I installed UCARP on four nodes running Gluster, which is then exported over NFS. The idea is to assign a VIP to one of the nodes so that if that node fails, the VIP will be assigned to one of the others. Since it's an active/passive system, /var/lib/nfs is shared between the nodes so NFS can be started on the new node without any issues. However, when I simulate a failure by unplugging the network cable, more than one node becomes the new master. Sometimes it's all three, sometimes just two. This will cause data corruption.

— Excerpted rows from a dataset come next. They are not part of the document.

Relaxed structures from a DFT study of the aqueous cleavage of the Si-C bond of SiF3-CH3 (a cluster model of a low-k organosilicate) by F⁻; no further explicit waters

They can include metastable forms and fragments. Learned potentials proposed many of the starting structures.

The reactants' complex (1 C, 4 F, 3 H and 1 Si atoms, charge -1, singlet), relaxed in B3LYP-D4 in a continuum of water:
9
pbc="F F F"
F 1.105 0.969 1.963
Si 0.11 0.111 1.046
F 0.244 -1.39 1.587
F -1.357 0.579 1.487
C 0.41 0.263 -0.731
F -1.913 -1.403 -2.064
H 0.356 1.32 -1.036
H 1.409 -0.129 -0.979
H -0.365 -0.319 -1.272

An intermediate (1 C, 4 F, 3 H and 1 Si atoms, charge -1, singlet), relaxed in B3LYP-D4 in a continuum of water:
9
pbc="F F F"
F 0.012 0.214 -1.895
Si 0.434 0.547 -0.259
F 0.962 1.053 1.298
F -0.173 2.072 -0.478
C -0.628 -0.837 0.403
F 2.017 0.297 -0.665
H -1.676 -0.491 0.432
H -0.599 -1.717 -0.257
H -0.348 -1.138 1.422

A reactant or product on its own (1 C, 3 F, 3 H and 1 Si atoms, singlet), relaxed in B3LYP-D4 in a continuum of water:
8
pbc="F F F"
C -0.373 -0.771 -0.523
Si 0.302 0.623 0.422
F 0.434 0.323 1.987
F 1.766 1.061 -0.048
F -0.587 1.948 0.321
H 0.281 -1.651 -0.417
H -0.444 -0.506 -1.59
H -1.378 -1.027 -0.152

A reactant or product on its own (1 C and 4 H atoms, singlet), relaxed in B3LYP-D4 in a continuum of water:
5
pbc="F F F"
C 0 0 0
H 0.851 0.055 -0.694
H -0.842 -0.508 -0.492
H -0.303 1.017 0.289
H 0.294 -0.564 0.897
Relaxed crystal structures

Sc3Rh4Cu (R-3m), relaxed in r2SCAN:
{"group": "R-3m", "cell": {"a": 4.437, "c": 21.723}, "sites": [["Sc", "3a", 0, 0, 0], ["Sc", "6c", 0, 0, 0.2427], ["Rh", "6c", 0, 0, 0.1231], ["Rh", "6c", 0, 0, 0.3758], ["Cu", "3b", 0, 0, 0.5]]}

Sc3Rh4Cu (P4/mmm), relaxed in r2SCAN:
{"group": "P4/mmm", "cell": {"a": 4.429, "c": 6.298}, "sites": [["Sc", "1a", 0, 0, 0], ["Cu", "1c", 0.5, 0.5, 0], ["Sc", "1b", 0, 0, 0.5], ["Sc", "1d", 0.5, 0.5, 0.5], ["Rh", "4i", 0, 0.5, 0.2461]]}

Sc3Ir3Ge2B (P-62m), relaxed in r2SCAN:
{"group": "P-62m", "cell": {"a": 6.654, "c": 3.546}, "sites": [["Sc", "3f", 0.3901, 0, 0], ["Ir", "3g", 0.767, 0, 0.5], ["Ge", "2d", "1/3", "2/3", 0.5], ["B", "1a", 0, 0, 0]]}

Sc4PtCd (F-43m), relaxed in r2SCAN:
{"group": "F-43m", "cell": {"a": 12.818}, "sites": [["Sc", "16e", 0.104, 0.104, 0.104], ["Sc", "24f", 0.3136, 0, 0], ["Sc", "24g", 0.5584, 0.25, 0.25], ["Pt", "16e", 0.8931, 0.8931, 0.8931], ["Cd", "16e", 0.3333, 0.3333, 0.3333]]}

BiSc4Te3 (I4/mmm), relaxed in r2SCAN:
{"group": "I4/mmm", "cell": {"a": 5.918, "c": 11.829}, "sites": [["Bi", "2a", 0, 0, 0], ["Sc", "4c", 0, 0.5, 0], ["Sc", "4e", 0, 0, 0.2506], ["Te", "2b", 0, 0, 0.5], ["Te", "4d", 0, 0.5, 0.25]]}

BiSc4Te3 (P63/mmc), relaxed in r2SCAN:
{"group": "P6_3/mmc", "cell": {"a": 4.193, "c": 27.429}, "sites": [["Bi", "2a", 0, 0, 0], ["Sc", "4f", "1/3", "2/3", 0.0613], ["Sc", "4f", "1/3", "2/3", 0.1882], ["Te", "4f", "1/3", "2/3", 0.6257], ["Te", "2b", 0, 0, 0.25]]}

Relaxed structures: GaP0.6875Sb0.3125/AlP on GaAs(001)

Each layer is strained to the substrate's lattice, and an alloy is one quasirandom cell.

A superlattice of the two layers (Al24Ga24P42Sb6), relaxed in r2SCAN:
96
Lattice="7.9917 0 0 0 7.9917 0 0 0 32.7112" pbc="T T T"
Ga 0.118 7.988 0.711
Ga 3.876 7.99 0.702
Ga 0.009 4.002 0.849
Ga 3.989 4 0.842
P 2.004 7.988 2.128
P 2.004 4.004 2.19
P 5.989 4.005 2.204
Sb 5.988 7.986 2.182
Ga 1.999 1.977 3.482
Ga 2.011 6.02 3.509
Ga 5.992 2.122 3.634
Ga 5.983 5.873 3.662
P 0.044 2.001 4.872
P 3.95 2.003 4.882
P 0.046 5.997 4.887
P 3.952 5.995 4.947
Ga 0.013 0.008 6.239
Ga 0.131 3.995 6.16
Ga 3.844 3.963 6.214
Ga 3.986 0.043 6.284
P 1.974 0.025 7.62
P 6.025 0.055 7.62
P 1.961 3.961 7.612
Sb 6.009 3.981 7.656
Ga 1.99 5.967 8.869
Ga 1.89 2.013 9.012
Ga 5.992 6.172 9.035
Ga 6.147 1.864 9.175
P 0.074 1.994 10.576
Sb 3.963 1.989 10.583
Sb 0.053 5.996 10.567
Sb 3.936 5.989 10.576
Ga 0.175 0.131 12.027
Ga 0.007 3.869 12.098
Ga 4.005 3.983 12.233
Ga 3.785 7.987 12.174
Sb 6.012 0.014 13.482
P 1.974 3.965 13.509
P 6.027 3.956 13.521
P 1.942 0.025 13.59
Ga 1.99 2.021 14.913
Ga 6.03 5.862 14.938
Ga 1.957 5.963 14.864
Ga 5.994 2.106 14.995
P 3.978 5.96 16.208
P 0.016 2.024 16.287
P 3.973 2.024 16.273
P 0.016 5.957 16.275
Al 3.994 7.975 17.536
Al 0.022 3.993 17.622
Al 3.97 4.007 17.592
Al -0.001 7.985 17.562
P 2.004 3.999 18.945
P 5.985 3.999 18.901
P 2.003 7.982 18.884
P 5.986 7.983 18.879
Al 2.003 1.983 20.23
Al 5.987 1.992 20.216
Al 1.999 6.003 20.241
Al 5.99 5.995 20.226
P 7.988 1.991 21.545
P 3.998 1.99 21.556
P 3.998 5.997 21.561
P 7.987 5.997 21.556
Al 7.989 0.001 22.881
Al 3.996 3.993 22.88
Al 7.991 3.992 22.875
Al 3.997 7.991 22.887
P 1.996 0 24.208
P 5.995 0 24.206
P 1.996 3.994 24.208
P 5.995 3.994 24.207
Al 1.997 1.996 25.537
Al 5.994 1.994 25.531
Al 1.997 5.994 25.536
Al 5.995 5.997 25.53
P 4 1.992 26.86
P 7.987 1.992 26.86
P 4 5.999 26.859
P 7.988 5.999 26.861
Al -0.001 0.001 28.199
Al 3.997 0 28.199
Al 4.007 3.996 28.173
Al 7.98 3.995 28.173
P 1.998 0.001 29.53
P 5.995 0.002 29.537
P 1.997 3.995 29.464
P 5.994 3.995 29.518
Al 2 2.034 30.818
Al 1.998 5.958 30.814
Al 5.994 2.005 30.859
Al 5.995 5.987 30.856
P 0.023 2.031 32.164
P 3.975 2.032 32.156
P 0.023 5.961 32.154
P 3.974 5.961 32.151

Relaxed structures: Ge5C

One point defect at a time was put into Ge5C: C vacancy; Ge vacancy (site 2 of 5); Ge vacancy (site 4 of 5). The perfect cell has 24 atoms. Its lattice was held, and the atoms relaxed.

Ge5C (P-1), relaxed in PBE (GPAW):
{"group": "P-1", "cell": {"a": 3.792, "b": 6.629, "c": 10.144, "alpha": 108.82, "beta": 100.77, "gamma": 90.0}, "sites": [["C", "2i", 0.3112, 0.305, 0.6225], ["Ge", "2i", 0.0281, 0.3659, 0.0564], ["Ge", "2i", 0.159, 0.5218, 0.3179], ["Ge", "2i", 0.2036, 0.2005, 0.4071], ["Ge", "2i", 0.3445, 0.0439, 0.6893], ["Ge", "2i", 0.4771, 0.1467, 0.9542]]}

A neutral C vacancy in Ge5C (P-1), 24-atom cell, relaxed in PBE (GPAW):
23
Lattice="0 -7.5842 0 2.2235 3.7921 -6.2452 7.7688 -1.8961 6.2403" pbc="T T T"
Ge 2.275 -1.886 -5.043
Ge 2.288 1.883 -5.039
Ge 4.594 1.889 -4.047
Ge 4.53 -1.897 -3.913
Ge 1.287 0.019 -1.961
C 4.57 1.889 -1.98
Ge 1.393 -3.775 -1.916
Ge 5.682 -1.906 -1.41
Ge 3.743 0.135 -1.278
Ge 6.477 1.889 -1.289
Ge 3.797 -3.939 -1.238
Ge 6.274 -1.896 1.246
Ge 3.597 -7.512 1.276
Ge 6.385 -5.693 1.283
Ge 3.618 -3.874 1.299
Ge 8.778 -5.693 1.948
Ge 8.705 -1.896 1.889
C 5.49 -7.542 1.989
C 5.511 -3.847 2.002
Ge 5.416 -7.437 4.023
Ge 5.448 -3.933 4.034
Ge 7.772 -7.531 5.017
Ge 7.798 -3.809 5.033

A neutral Ge vacancy (site 2 of 5) in Ge5C (P-1), 24-atom cell, relaxed in PBE (GPAW):
23
Lattice="0 -7.5842 0 2.2235 3.7921 -6.2452 7.7688 -1.8961 6.2403" pbc="T T T"
Ge 2.269 -1.903 -5.004
Ge 2.247 1.918 -5.019
Ge 4.581 -2.148 -4.028
Ge 4.568 2.153 -4.037
C 4.475 -5.608 -2.009
C 4.489 -1.977 -2.003
Ge 1.225 -3.791 -1.941
Ge 1.265 0.002 -1.917
Ge 3.616 -3.791 -1.253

Here is the network configuration for the first node:
Code:
# The loopback network interface
auto lo
iface lo inet loopback
# The primary network interface
auto eth0
iface eth0 inet static
address 10.80.80.1
netmask 255.255.0.0
network 10.80.0.0
broadcast 10.80.255.255
gateway 10.80.10.1
# dns-* options are implemented by the resolvconf package, if installed
dns-nameservers 10.80.90.250 4.2.2.2 8.8.8.8
dns-search lax.xen.com
ucarp-vid 10
ucarp-vip 10.80.80.100
ucarp-password secret
ucarp-advskew 0
ucarp-advbase 1
ucarp-facility local1
ucarp-master yes
ucarp-upscript /usr/share/ucarp/vip-up
ucarp-downscript /usr/share/ucarp/vip-down
ucarp-nomcast yes
iface eth0:ucarp inet static
address 10.80.80.100
netmask 255.255.0.0
The only difference between the configuration files are the advskew values. I've tried all sorts of combinations but the failover never results in a single master taking over. I did see some errors such as this one
Code:
Apr 11 18:46:44 gluster1 ucarp[13488]: [ERROR] exiting: pfds[0].revents = 8
but I don't know what they mean. Did I miss something in the installation?